Performance Management (GROUP)

Bullying - is it a crime?

Share By Catherine Brooks | August 9, 2011 at 12:31 PM

The Victorian Government has recently taken the step of criminalising certain bullying behaviour through the expansion of the definition of “stalking” in the Victorian Crimes Act. It is now a crime in Victoria for a person to engage in threatening, abusive or offensive conduct, amongst other things, with the intent of causing another person:
• physical or psychological harm (which includes suicidal thoughts),
• fear or apprehension as to their own safety or the safety of others, or
• to engage in self-harm.
The changes to the Victorian criminal law came about as a result of the well-publicised Brodie Panlock case in which three café employees were found to have breached Victoria’s occupational health and safety laws by repeatedly bullying Ms Panlock, a waitress at the café, until she took her own life. The three employees were fined collectively $85,000. The café and its director were also fined $220,000 and $30,000 respectively for failing to have in place safe systems of work to prevent and address bullying behaviour which was putting the health and safety of others at risk.
The criminalisation of certain bullying conduct in Victoria only applies to the behaviour of individuals, not employers, however employees who are subject to bullying behaviour from other employees (or anyone else in the workplace) can obtain an intervention order (an order preventing the alleged bully from being in physical proximity to the victim) which employers would need to manage in the workplace.
Employers in other states and territories should be aware that current definitions of stalking and other criminal conduct (such as assault) may mean that certain bullying behaviour is a crime right now and, in the future, may be expanded to capture the type of behaviour which has just been criminalised in Victoria.
Ai Group Legal has experienced a rise in claims associated with social media being used as a tool by employees to bully, harass and discriminate against other employees.
Recent case law has forced Fair Work Australia to consider the impact of social media in this area. The tribunal issued a warning to employees (in Fitzgerald v Smith T/A Escape Hair Design [2010] FWA 7358) that information posted on social networking sites can come back to haunt them and that Facebook comments may impact the employment relationship, even if comments are posted out of work hours.
As in the education arena, social media has broadened access to individuals, giving bully’s access to employees off-site and after hours. This makes it difficult for the employer to monitor behaviour and conduct of its employees.
One of the ways in which a company can counter this is by having in place a clear and accessible process for employees to report the abuse of these mediums.

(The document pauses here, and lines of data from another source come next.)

22.435]]}, "structure_relaxed_in_r2scan": {"lattice_angstrom": [[0.0, 5.45, 0.0], [-7.707, 0.0, 0.0], [1.26, -0.926, 42.603]], "species": ["W", "W", "W", "W", "W", "W", "W", "W", "W", "W", "W", "W", "P", "P", "Ga", "Ga", "Ga", "Ga", "P", "P", "P", "P", "Ga", "Ga", "Ga", "Ga", "P", "P", "Ga", "P", "Ga", "P", "Ga", "P", "Ga", "P", "Ga", "P", "Ga", "P", "Ga", "P", "Ga", "P", "Ga", "P", "Ga", "P", "Ga", "P", "Ga", "P", "Ga", "P", "Ga", "P", "P", "P", "Ga", "Ga", "Ga", "Ga", "P", "P", "P", "P", "Ga", "Ga", "Ga", "Ga", "P", "P", "W", "W", "W", "W", "W", "W", "W", "W", "W", "W", "W", "W", "W", "W", "W", "W", "W", "W", "W", "W", "W", "W", "W", "W"], "cartesian_positions_angstrom": [[-0.347, 4.407, -17.946], [-5.475, 2.549, -17.945], [-2.899, 0.748, -17.916], [-0.331, 1.675, -17.932], [-5.47, 5.292, -17.927], [-2.907, 3.467, -17.914], [-4.228, 4.317, -15.744], [-6.752, 3.463, -15.735], [-1.594, 2.658, -15.688], [-6.757, 0.731, -15.685], [-1.636, 5.356, -15.659], [-4.155, 1.615, -15.585], [-5.845, 2.194, -13.897], [-2.242, 1.609, -13.658], [-0.012, 4.728, -13.692], [-3.454, 5.12, -13.514], [-5.77, 2.754, -11.599], [-1.935, 2.668, -11.526], [-0.028, 4.046, -11.497], [-3.824, 4.09, -11.476], [-5.766, 1.355, -9.68], [-1.927, 1.342, -9.596], [0.003, 5.463, -9.625], [-3.844, 5.452, -9.58], [-5.781, 2.712, -7.732], [-1.918, 2.734, -7.697], [-7.696, 4.088, -7.707], [-3.858, 4.073, -7.681], [-3.855, 0.002, -5.774], [-5.78, 1.362, -5.788], [0.006, -0.003, -5.78], [-1.922, 1.358, -5.777], [-1.927, 2.725, -3.854], [-3.854, 4.088, -3.854], [-5.781, 2.725, -3.854], [0.0, 4.088, -3.854], [0.0, 0.0, -1.927], [-1.927, 1.362, -1.927], [-3.854, 0.0, -1.927], [-5.781, 1.362, -1.927], [-5.781, 2.725, 0.0], [0.0, 4.088, 0.0], [-1.927, 2.725, 0.0], [-3.854, 4.088, 0.0], [-3.854, 0.0, 1.927], [-5.781, 1.362, 1.927], [0.0, 0.0, 1.927], [-1.927, 1.362, 1.927], [-1.927, 2.725, 3.854], [-3.854, 4.088, 3.854], [-5.781, 2.725, 3.854], [0.0, 4.088, 3.854], [-0.0, -0.004, 5.781], [-1.928, 1.356, 5.776], [-3.861, -0.0, 5.774], [-5.786, 1.36, 5.787], [-3.869, 4.068, 7.68], [-7.707, 4.082, 7.705], [-1.929, 2.729, 7.696], [-5.792, 2.707, 7.732], [-3.859, 5.444, 9.58], [-0.013, 5.455, 9.624], [-1.942, 1.334, 9.593], [-5.782, 1.347, 9.679], [-3.842, 4.08, 11.474], [-0.048, 4.036, 11.495], [-1.954, 2.657, 11.525], [-5.788, 2.747, 11.597], [-3.484, 5.111, 13.512], [-0.028, 4.723, 13.686], [-2.262, 1.593, 13.654], [-5.864, 2.194, 13.898], [-4.184, 1.598, 15.586], [-1.661, 5.339, 15.658], [-6.783, 0.719, 15.679], [-1.622, 2.641, 15.686], [-6.782, 3.451, 15.735], [-4.258, 4.305, 15.74], [-2.931, 3.448, 17.911], [-5.496, 5.278, 17.926], [-0.357, 1.658, 17.929], [-2.925, 0.73, 17.913], [-5.501, 2.532, 17.942], [-0.372, 4.391, 17.943], [-1.653, 5.277, 20.165], [-1.646, 2.557, 20.167], [-4.213, 1.642, 20.174], [-6.788, 0.733, 20.182], [-4.218, 4.365, 20.176], [-6.783, 3.462, 20.175], [-2.929, 0.736, 22.426], [-2.93, 3.461, 22.427], [-5.495, 2.554, 22.424], [-0.362, 1.647, 22.427], [-5.501, 5.273, 22.421], [-0.368, 4.366, 22.435]]}}, {"contact_face": "(100)", "contact_strains_percent": [5.3, -0.7], "area_angstrom2": 63.0, "formula": "Ga35P40W54", "electron_barrier_eV": 1.32, "hole_barrier_eV": 0.92, "interface_energy_J_per_m2": 1.65, "k_mesh": [4, 4, 1], "largest_force_eV_per_angstrom": 0.114, "relaxation_settled": true, "thickest_mixed_layer_angstrom": 0.0, "contact_atoms": 54, "contact_atoms_over_3.6_angstrom_from_the_semiconductors": 34, "structure_from_the_learned_potential": {"lattice_angstrom": [[3.854, 5.45, 0.0], [-7.707, 5.45, 0.0], [2.873, 2.032, 37.795]], "species": ["W", "W", "W", "W", "W", "W", "W", "W", "W", "W", "W", "W", "W", "W", "W", "W", "W", "W", "P", "P", "P", "P", "Ga", "P", "P", "Ga", "Ga", "Ga", "Ga", "Ga", "P", "P", "P", "Ga", "P", "Ga", "P", "Ga", "P", "Ga", "P", "Ga", "P", "Ga", "P", "Ga", "P", "Ga", "P", "Ga", "P", "Ga", "P", "Ga", "P", "Ga", "P", "Ga", "P", "Ga", "P", "Ga", "P", "Ga", "P", "Ga", "P", "Ga", "P", "Ga", "P", "Ga", "P", "Ga", "P", "P", "P", "P", "Ga", "Ga", "Ga", "Ga", "P", "Ga", "P", "Ga", "P", "P", "P", "Ga", "Ga", "P", "P", "W", "W", "W", "W", "W", "W", "W", "W", "W", "W", "W", "W", "W", "W", "W", "W", "W", "W", "W", "W", "W", "W", "W", "W", "W", "W", "W", "W", "W", "W", "W", "W", "W", "W", "W", "W"], "cartesian_positions_angstrom": [[-6.104, 6.312, -15.222], [-1.604, 7.224, -15.223], [-3.535, 4.49, -15.216], [-4.176, 9.042, -15.211], [-0.964, 2.679, -15.206], [0.967, 5.407, -15.206], [-1.931, 9.498, -13.732], [-1.264, 4.947, -13.704], [1.294, 3.152, -13.693], [0.617, 7.647, -13.59], [3.223, 5.857, -13.584], [-3.852, 6.77, -13.576], [-3.569, 4.481, -12.154], [-6.068, 6.359, -12.087], [-4.153, 9.123, -12.096], [-0.958, 2.637, -12.088], [-1.652, 7.2, -12.075], [0.95, 5.429, -12.058], [-1.894, 9.451, -11.186], [-1.399, 4.844, -11.184], [1.353, 3.144, -11.115], [2.087, 6.873, -9.99], [-3.922, 10.68, -9.736], [-5.805, 6.621, -9.516], [-1.925, 7.009, -9.506], [-3.734, 5.464, -9.587], [0.004, 5.725, -9.375], [-1.919, 2.701, -7.824], [-5.788, 8.147, -7.692], [-1.927, 8.319, -7.619], [0.022, 4.077, -7.714], [-3.91, 9.538, -7.67], [-3.796, 4.097, -7.67], [-3.815, 5.462, -5.763], [-1.909, 6.836, -5.777], [-7.733, 5.461, -5.768], [-5.782, 6.783, -5.771], [0.001, 5.446, -5.774], [-1.93, 1.378, -5.832], [-1.927, 8.175, -3.854], [-3.854, 4.088, -3.854], [-5.781, 8.175, -3.854], [-3.854, 9.538, -3.854], [-1.927, 2.725, -3.854], [0.0, 4.088, -3.854], [-3.854, 5.45, -1.927], [-1.927, 6.812, -1.927], [-7.708, 5.45, -1.927], [-5.781, 6.812, -1.927], [0.0, 5.45, -1.927], [-1.927, 1.362, -1.927], [-1.927, 8.175, 0.0], [-3.854, 4.088, 0.0], [-5.781, 8.175, 0.0], [-3.854, 9.538, 0.0], [-1.927, 2.725, 0.0], [0.0, 4.088, 0.0], [-3.854, 5.45, 1.927], [-1.927, 6.812, 1.927], [-7.708, 5.45, 1.927], [-5.781, 6.812, 1.927], [0.0, 5.45, 1.927], [-1.927, 1.362, 1.927], [-1.927, 8.175, 3.854], [-3.854, 4.088, 3.854], [-5.781, 8.175, 3.854], [-3.854, 9.538, 3.854], [-1.927, 2.725, 3.854], [0.0, 4.088, 3.854], [-3.854, 5.461, 5.748], [-1.932, 6.813, 5.772], [-7.69, 5.458, 5.799], [-5.767, 6.832, 5.782], [-0.028, 5.428, 5.792], [-1.946, 1.323, 5.78], [-3.851, 4.089, 7.65], [-0.056, 4.0, 7.689], [-3.813, 9.588, 7.773], [-5.751, 8.249, 7.672], [-1.922, 8.198, 7.673], [-1.985, 2.655, 7.718], [-3.916, 5.507, 9.514], [-1.887, 6.747, 9.553], [-0.058, 5.224, 9.681], [-5.735, 6.976, 9.61], [-3.778, 11.017, 9.69], [1.836, 6.65, 9.62], [-4.118, 4.211, 11.437], [-1.602, 7.848, 11.452], [-5.367, 7.784, 11.85], [1.552, 7.077, 11.906], [-0.338, 4.325, 12.036], [-3.55, 10.597, 12.107], [1.91, 4.679, 13.208], [0.002, 2.002, 13.239], [-3.195, 8.374, 13.246], [-5.171, 5.492, 13.272], [-2.54, 3.852, 13.276], [-0.669, 6.509, 13.303], [-5.473, 7.875, 14.756], [1.601, 6.987, 14.762], [-2.902, 6.07, 14.778], [-0.979, 8.793, 14.813], [-3.55, 10.608, 14.819], [-0.318, 4.255, 14.829], [1.914, 4.704, 16.338], [-0.011, 1.983, 16.343], [-3.232, 8.332, 16.351], [-2.582, 3.799, 16.355], [-5.152, 5.616, 16.355], [-0.655, 6.524, 16.361], [-5.477, 7.886, 17.896], [-2.907, 6.07, 17.903], [-0.332, 4.252, 17.91], [-3.552, 10.613, 17.904], [-0.978, 8.793, 17.913], [1.596, 6.976, 17.892], [-0.015, 1.983, 19.468], [-5.157, 5.618, 19.468], [-2.584, 3.798, 19.467], [1.911, 4.707, 19.467], [-3.229, 8.344, 19.466], [-0.656, 6.524, 19.469], [1.588, 6.978, 21.021], [-3.548, 10.615, 21.025], [-0.98, 8.799, 21.046], [-0.335, 4.254, 21.044], [-5.477, 7.893, 21.044], [-2.908, 6.073, 21.014]]}, "structure_relaxed_in_r2scan": {"lattice_angstrom": [[3.854, 5.45, 0.0], [-7.707, 5.45, 0.0], [2.919, 1.972, 37.812]], "species": ["W", "W", "W", "W", "W", "W", "W", "W", "W", "W", "W", "W", "W", "W", "W", "W", "W", "W", "P", "P", "P", "P", "Ga", "P", "P", "Ga", "Ga", "Ga", "Ga", "Ga", "P", "P", "P", "Ga", "P", "Ga", "P", "Ga", "P", "Ga", "P", "Ga", "P", "Ga", "P", "Ga", "P", "Ga", "P", "Ga", "P", "Ga", "P", "Ga", "P", "Ga", "P", "Ga", "P", "Ga", "P", "Ga", "P", "Ga", "P", "Ga", "P", "Ga", "P", "Ga", "P", "Ga", "P", "Ga", "P", "P", "P", "P", "Ga", "Ga", "Ga", "Ga", "P", "Ga", "P", "Ga", "P", "P", "P", "Ga", "Ga", "P", "P", "W", "W", "W", "W", "W", "W", "W", "W", "W", "W", "W", "W", "W", "W", "W", "W", "W", "W", "W", "W", "W", "W", "W", "W", "W", "W", "W", "W", "W", "W", "W", "W", "W", "W", "W", "W"], "cartesian_positions_angstrom": [[-6.138, 6.378, -15.218], [-1.646, 7.278, -15.216], [-3.572, 4.554, -15.213], [-4.211, 9.095, -15.223], [-1.01, 2.724, -15.207], [0.931, 5.478, -15.207], [-1.985, 9.566, -13.713], [-1.302, 5.012, -13.722], [1.255, 3.208, -13.706], [0.578, 7.72, -13.608], [3.18, 5.933, -13.613], [-3.889, 6.834, -13.585], [-3.631, 4.539, -12.155], [-6.122, 6.421, -12.052], [-4.192, 9.19, -12.147], [-0.991, 2.701, -12.092], [-1.687, 7.24, -12.067], [0.919, 5.476, -12.052], [-1.95, 9.488, -11.169], [-1.444, 4.926, -11.244], [1.35, 3.206, -11.159], [2.141, 6.846, -10.053], [-3.825, 10.717, -9.674], [-5.73, 6.569, -9.496], [-1.878, 6.988, -9.502], [-3.69, 5.433, -9.542], [0.039, 5.699, -9.386], [-1.911, 2.656, -7.829], [-5.788, 8.114, -7.72], [-1.908, 8.31, -7.622], [0.029, 4.052, -7.719], [-3.905, 9.506, -7.663], [-3.766, 4.07, -7.641], [-3.81, 5.464, -5.759], [-1.902, 6.836, -5.776], [-7.722, 5.452, -5.773], [-5.776, 6.784, -5.773], [-0.0, 5.436, -5.782], [-1.922, 1.358, -5.822], [-1.927, 8.175, -3.854], [-3.854, 4.088, -3.854], [-5.781, 8.175, -3.854], [-3.854, 9.538, -3.854], [-1.927, 2.725, -3.854], [0.0, 4.088, -3.854], [-3.854, 5.45, -1.927], [-1.927, 6.812, -1.927], [-7.708, 5.45, -1.927], [-5.781, 6.812, -1.927], [0.0, 5.45, -1.927], [-1.927, 1.362, -1.927], [-1.927, 8.175, 0.0], [-3.854, 4.088, 0.0], [-5.781, 8.175, 0.0], [-3.854, 9.538, 0.0], [-1.927, 2.725, 0.0], [0.0, 4.088, 0.0], [-3.854, 5.45, 1.927], [-1.927, 6.812, 1.927], [-7.708, 5.45, 1.927], [-5.781, 6.812, 1.927], [0.0, 5.45, 1.927], [-1.927, 1.362, 1.927], [-1.927, 8.175, 3.854], [-3.854, 4.088, 3.854], [-5.781, 8.175, 3.854], [-3.854, 9.538, 3.854], [-1.927, 2.725, 3.854], [0.0, 4.088, 3.854], [-3.853, 5.457, 5.754], [-1.932, 6.82, 5.779], [-7.69, 5.463, 5.796], [-5.764, 6.835, 5.78], [-0.031, 5.429, 5.79], [-1.948, 1.329, 5.784], [-3.846, 4.092, 7.662], [-0.06, 4.001, 7.678], [-3.814, 9.599, 7.764], [-5.752, 8.256, 7.663], [-1.926, 8.206, 7.685], [-1.986, 2.646, 7.734], [-3.92, 5.517, 9.521], [-1.891, 6.769, 9.568], [-0.084, 5.209, 9.676], [-5.737, 6.996, 9.599], [-3.771, 11.026, 9.685], [1.826, 6.637, 9.628], [-4.126, 4.228, 11.453], [-1.61, 7.861, 11.472], [-5.318, 7.743, 11.838], [1.572, 7.089, 11.899], [-0.34, 4.365, 11.999], [-3.568, 10.605, 12.079], [1.901, 4.661, 13.274], [0.031, 2.033, 13.288], [-3.193, 8.394, 13.264], [-5.196, 5.498, 13.292], [-2.534, 3.851, 13.289], [-0.651, 6.519, 13.323], [-5.464, 7.87, 14.776], [1.604, 6.994, 14.773], [-2.894, 6.063, 14.775], [-0.98, 8.794, 14.808], [-3.56, 10.618, 14.806], [-0.306, 4.257, 14.815], [1.922, 4.706, 16.367], [-0.011, 1.983, 16.369], [-3.222, 8.338, 16.366], [-2.581, 3.802, 16.37], [-5.146, 5.616, 16.368], [-0.646, 6.532, 16.379], [-5.472, 7.89, 17.912], [-2.901, 6.075, 17.913], [-0.328, 4.263, 17.915], [-3.54, 10.615, 17.906], [-0.973, 8.798, 17.93], [1.601, 6.979, 17.912], [-0.006, 1.989, 19.487], [-5.146, 5.618, 19.479], [-2.583, 3.8, 19.483], [1.916, 4.709, 19.487], [-3.218, 8.347, 19.48], [-0.653, 6.53, 19.486], [1.594, 6.979, 21.035], [-3.544, 10.623, 21.035], [-0.975, 8.802, 21.064], [-0.33, 4.257, 21.05], [-5.468, 7.891, 21.052], [-2.899, 6.073, 21.033]]}}], "notes_on_the_results": {"notes": ["in cell 2 the two interfaces together are rich in the semiconductor's anions, as the search could choose among a face's endings and add atoms; a real contact with fewer to draw on could have another barrier", "the search could add or remove atoms at the chemical potentials given, as if from a reservoir, and the interface energy includes what that gained; had the two crystals been their only source, with pure elements left over, the same cells would give 1.89 J/m², or less if those elements reacted in turn"]}, "run_times": ["structure search with the learned potential PET-MAD, 4 runs (96 to 146 atoms): 440 to 709 s each on 16 vCPUs (AMD EPYC).", "r²SCAN relaxation in our DFT code, 2 runs (96 to 129 atoms): 113 to 119 s each on 16 vCPUs (AMD EPYC, Intel Xeon).", "r²SCAN single point in our DFT code (96 atoms): 363 s on 16 vCPUs (AMD EPYC).", "r²SCAN single point in our DFT code (129 atoms): 201 s on 16 vCPUs (AMD EPYC)."]}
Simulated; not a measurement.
{"formula": "Bi2AlS4Cl", "space_group": "C2/m", "property": "spin–orbit splittings at the band edges", "method": {"name": "r²SCAN with spin–orbit coupling", "program": "dft", "known_error": "In our tests on 11 semiconductors with no atom heavier than tellurium, r²SCAN's split-off energies were typically 5% under the measured ones (in Carrier and Wei, arXiv:cond-mat/0403409), while its gaps are usually too narrow, and its spin splittings have had only one test against measurement (Sakano et al., arXiv:1205.3005)."}, "notes": ["The bands, and so the gap, were made self-consistent with spin–orbit coupling, with no atom moved.", "The crystal has an inversion, which with time reversal keeps every level twofold, so no band's spins are split.", "Coordinates of k are in the reciprocal axes of the conventional cell.", "The remaining notes are on the crystal's structure and ground state.", "Without spin–orbit coupling, the gap in r²SCAN+rVV10 of a compound of Pb, Bi or Po can be far wider than the real one, as it is in PbTe and Bi₂Te₃.", "With spin–orbit coupling a gap in r²SCAN+rVV10 is usually too narrow, so it needn't be nearer the real one than the gap without."], "structure": {"cell": {"a": 12.04, "b": 3.769, "c": 8.849, "beta": 117.28}, "sites": [["Bi", "4i", 0.2042, 0, 0.7397], ["Al", "2a", 0, 0, 0], ["S", "4i", 0.153, 0, 0.2928], ["S", "4i", 0.3883, 0, 0.0568], ["Cl", "2d", 0, 0.5, 0.5]], "relaxed_in": "r²SCAN+rVV10", "starting_structure": "a calculated one, made by putting other elements into a structure from the Materials Project or the Crystallography Open Database and relaxing it with the learned potential PET-OMat"}, "values": {"r²SCAN_gap_without_the_coupling_eV": 2.14, "r²SCAN_gap_with_the_coupling_eV": 1.78, "valence_top_at": "Γ", "conduction_bottom_at": "zone-boundary point k = (1, 0, 0)", "valence_spin_splitting_meV": 0, "valence_spin_splitting_coefficient_α_eV_Å": 0, "conduction_spin_splitting_meV": 0, "conduction_spin_splitting_coefficient_α_eV_Å": 0}, "ground_state": {"method": "r²SCAN+rVV10", "program": "dft", "energy_above_hull_meV_per_atom": 11, "magnetic_order": "none"}, "notes_on_the_results": {"notes": ["Without the coupling, neither edge is a threefold level that lies clear of the other bands, so no split-off energy is given."]}, "run_times": {"this_property": ["r²SCAN single point, 2 runs (8 atoms): 9 s (54 k-points) and 17 s (240 k-points) on 4 vCPUs (Intel Xeon).", "r²SCAN single point with band energies, 3 runs (8 atoms, 54 k-points): from 13 s (bands at 42 k-points) to 20 s (bands at 106 k-points) on 4 vCPUs (Intel Xeon), summing to 46 s.", "r²SCAN+SOC single point with band energies (8 atoms, 54 k-points, with a search for the band edges over many further k-points): 16 s on 16 vCPUs (Intel Xeon).", "Together these used 9.1 vCPU-minutes."]}}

9.81, 7.7], "La22": [5.13, 2.59, 4.67], "La24": [2.54, 2.79, 2.02], "La25": [2.49, 9.73, 0.6], "La26": [2.01, 9.13, 4.34], "La27": [8.21, 12.8, 2.16], "La28": [4.42, 3.02, 10.73], "La30": [11.07, 6.82, 11.17], "La31": [8.48, 7.55, 5.56], "La32": [0.86, 3.6, 10.3], "La34": [8.7, 3.17, 4.6], "La35": [11.57, 5.69, 4.51], "La37": [3.26, 6.53, 9.74], "La38": [1.53, 6.27, 0.75], "La40": [2.41, 10.25, 7.87], "O42": [1.61, 4.91, 2.74], "O43": [10.29, 1.57, 3.36], "O44": [8.2, 0.56, 5.24], "O45": [3.67, 7.07, 1.8], "O46": [3.99, 0.95, 3.18], "O47": [1.5, 6.99, 4.81], "O48": [9.72, 9.54, 5.26], "O49": [9.8, 9.24, 0.37], "O50": [0.53, 4.82, 6.17], "O52": [2.08, 7.48, 11.59], "O54": [5.82, 2.29, 8.95], "O55": [9.87, 2.52, 6.6], "O56": [3.45, 10.48, 2.73], "O57": [0.74, 1.22, 1.33], "O58": [6.85, 3.18, 6.17], "O59": [11.34, 8.71, 9.64], "O60": [6.96, 7.54, 1.58], "O61": [7.84, 9.44, 7.61], "O62": [3.42, 10.8, 5.86], "O63": [6.33, 3.95, 11.98], "O64": [0.87, 0.28, 6.62], "O65": [10.97, 5.97, 0.57], "O66": [3.8, 1.43, 6.27], "O68": [10.06, 4.45, 3.09], "O69": [8.04, 4.71, 8.58], "O70": [12.8, 11.6, 9.87], "O71": [6.72, 9.21, 4.86], "O72": [3.98, 2.11, 0.3], "O73": [3.63, 11.11, 11.94], "O74": [0.77, 9.38, 6.43], "O75": [3.62, 5.08, 11.62], "O76": [0.94, 8.57, 2.23], "O77": [9.93, 12.1, 6.97], "O78": [4.1, 8.08, 4.62], "O79": [7.04, 2.27, 3.23], "O80": [4.8, 10.65, 8.39], "O81": [4.45, 3.9, 2.79], "O82": [9.79, 7.22, 3.49], "O84": [0.8, 12.15, 2.99], "O85": [10.04, 7.18, 7.34], "O86": [9.89, 0.25, 1.08], "O87": [6.79, 10.96, 1.94], "O89": [9.61, 11.32, 9.91], "O90": [4.91, 9.29, 0.38], "O91": [1.3, 3.63, 0.04], "O94": [0.34, 11.04, 0.35], "O95": [10.09, 11.55, 2.94], "O96": [9.1, 1.9, 9.74], "O98": [3.1, 1.23, 9.82], "O99": [1.06, 5.88, 9.19], "O100": [10.55, 4.68, 10.27], "O101": [6.7, -0.35, 7.84], "O102": [5.67, 6.28, 9.82], "O103": [4.09, 4.45, 5.79], "O104": [12.18, 2.87, 8.76], "Nb105": [11.51, 12.61, 1.94]}}]}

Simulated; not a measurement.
{"formula": "CuCrP2S6", "space_group": "P2_1/c", "property": "electric field gradients and quadrupole couplings", "method": {"name": "r²SCAN+rVV10", "program": "dft", "known_error": "In our tests on 74 crystals, none a known magnet or with a U, 83 quadrupole couplings lay typically 10% from the measured ones, but small ones can be far off, and in four salts with nearly degenerate d orbitals Fe's Mössbauer splittings were mostly 1.6 to 3 times too large."}, "notes": ["The gradients are for atoms at rest. Vzz is the tensor's principal value of largest size. A coupling is the size of eQVzz/h, for the isotope's tabulated quadrupole moment Q (Stone, IAEA, INDC(NDS)-0833, 2021). A site's number counts its element's sites in the structure's order.", "The gradients are those of the magnetic state, whose order, uneven filling of the orbitals or slight distortion can give a site a gradient or an asymmetry that the structure's symmetry forbids. Where it makes a site's atoms differ, the largest is given. An NQR line leaves out the hyperfine field of that order, which would split it.", "The remaining notes are on the crystal's structure and ground state.", "A measured crystal that otherwise matches it is reported with a distortion to a lower symmetry, which the calculated one lacks.", "Without a U, the gap in r²SCAN+rVV10 of a compound with moments on an open d shell can be several times too narrow.", "r²SCAN+rVV10 can choose the wrong magnetic order, or give one to a crystal that really has none."], "caution": "Some of these results are doubtful; see the notes after them.", "values": {"sites": {"Cu": {"Vzz_1e21_V_per_m2": 6.16, "asymmetry": 0.05, "Vzz_axis": "at 84° to its shortest bond (to S)", "isotope": "63Cu", "quadrupole_coupling_size_MHz": 32.8, "highest_NQR_line_MHz": 16.4}, "Cr": {"Vzz_1e21_V_per_m2": -1.02, "asymmetry": 0.92, "isotope": "53Cr", "quadrupole_coupling_size_MHz": 3.69, "highest_NQR_line_MHz": 2.09}, "P1": {"Vzz_1e21_V_per_m2": 1.46, "asymmetry": 0.5}, "P2": {"Vzz_1e21_V_per_m2": 1.68, "asymmetry": 0.95}, "S1": {"Vzz_1e21_V_per_m2": 17.5, "asymmetry": 0.41, "isotope": "33S", "quadrupole_coupling_size_MHz": 29.4, "highest_NQR_line_MHz": 15.1}, "S2": {"Vzz_1e21_V_per_m2": 16.8, "asymmetry": 0.43, "isotope": "33S", "quadrupole_coupling_size_MHz": 28.2, "highest_NQR_line_MHz": 14.5}, "S3": {"Vzz_1e21_V_per_m2": 17.9, "asymmetry": 0.51, "isotope": "33S", "quadrupole_coupling_size_MHz": 30.0, "highest_NQR_line_MHz": 15.6}, "S4": {"Vzz_1e21_V_per_m2": 17.2, "asymmetry": 0.36, "isotope": "33S", "quadrupole_coupling_size_MHz": 28.9, "highest_NQR_line_MHz": 14.8}, "S5": {"Vzz_1e21_V_per_m2": 18.2, "asymmetry": 0.44, "isotope": "33S", "quadrupole_coupling_size_MHz": 30.6, "highest_NQR_line_MHz": 15.8}, "S6": {"Vzz_1e21_V_per_m2": 17.7, "asymmetry": 0.45, "isotope": "33S", "quadrupole_coupling_size_MHz": 29.7, "highest_NQR_line_MHz": 15.3}}}, "structure": {"cell": {"a": 5.936, "b": 10.295, "c": 13.448, "beta": 106.64}, "sites": [["Cu", "4e", 0.1789, 0.2482, 0.1393], ["Cr", "4e", 0.2514, 0.5851, 0.7492], ["P", "4e", 0.2057, 0.5858, 0.1677], ["P", "4e", 0.3115, 0.5786, 0.3359], ["S", "4e", 0.0034, 0.5604, 0.3777], ["S", "4e", 0.0225, 0.5711, 0.8745], ["S", "4e", 0.0228, 0.7477, 0.6298], ["S", "4e", 0.4667, 0.7418, 0.8802], ["S", "4e", 0.4856, 0.5807, 0.6267], ["S", "4e", 0.4903, 0.0719, 0.3695]], "relaxed_in": "r²SCAN+rVV10", "starting_structure": "a measured one from the Crystallography Open Database"}, "ground_state": {"method": "r²SCAN+rVV10", "program": "dft", "energy_above_hull_meV_per_atom": 0, "magnetic_order": "antiferromagnetic", "kind_of_order_is_decided_in_this_method": false}, "notes_on_the_results": {"notes": ["Among the atoms of Cu, Vzz lies along 2 different directions.", "By Löwdin's projections, Cu's d orbitals hold 9.77 electrons, and dxy + dx²−y² − (dxz + dyz)/2 − dz² is −0.10, with z along the axis of Vzz. These counts move charge from anions to cations, so they compare only between sites with like neighbours, and to about 0.03 electron. A positive imbalance makes Vzz more positive, but uneven p orbitals, which aren't counted, often outweigh it.", "Where the asymmetry is near 1, Vzz's sign and axis say little.", "The remaining notes are on the crystal's structure and ground state.", "The crystal's relaxation began in space group Pc with 40 atoms in the primitive cell, and ended within 0.03 Å of the higher symmetry of space group P2_1/c.", "The magnetic order is undecided, since the lowest states are too close to rank with confidence.", "The gap depends on the order: in r²SCAN+rVV10 and on the same k-points, another state, with a net moment of 3.0 μB per formula unit, has a gap that is 0.08 eV narrower."]}, "run_times": {"this_property": ["r²SCAN+rVV10 single point with electric field gradients (40 atoms, 48 k-points, spin-polarised): 2.9 min on 16 vCPUs (AMD EPYC).", "r²SCAN+rVV10 single point (40 atoms, 48 k-points, spin-polarised): 4.1 min on 16 vCPUs (AMD EPYC).", "Together these used 1.9 vCPU-hours."]}}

Further, it needs to be widely known within the company that inappropriate use of social media will not be tolerated. If Fair Work Australia finds that there is a certain level of tolerance of such behaviour within a workplace, liability may, at least partially, rest with the company, rather than just with the perpetrator.
As such, disciplinary procedures must be followed where there is evidence that such behaviour has occurred and investigations into such conduct must be carried out swiftly to avoid the behaviour being ‘condoned’ by inaction.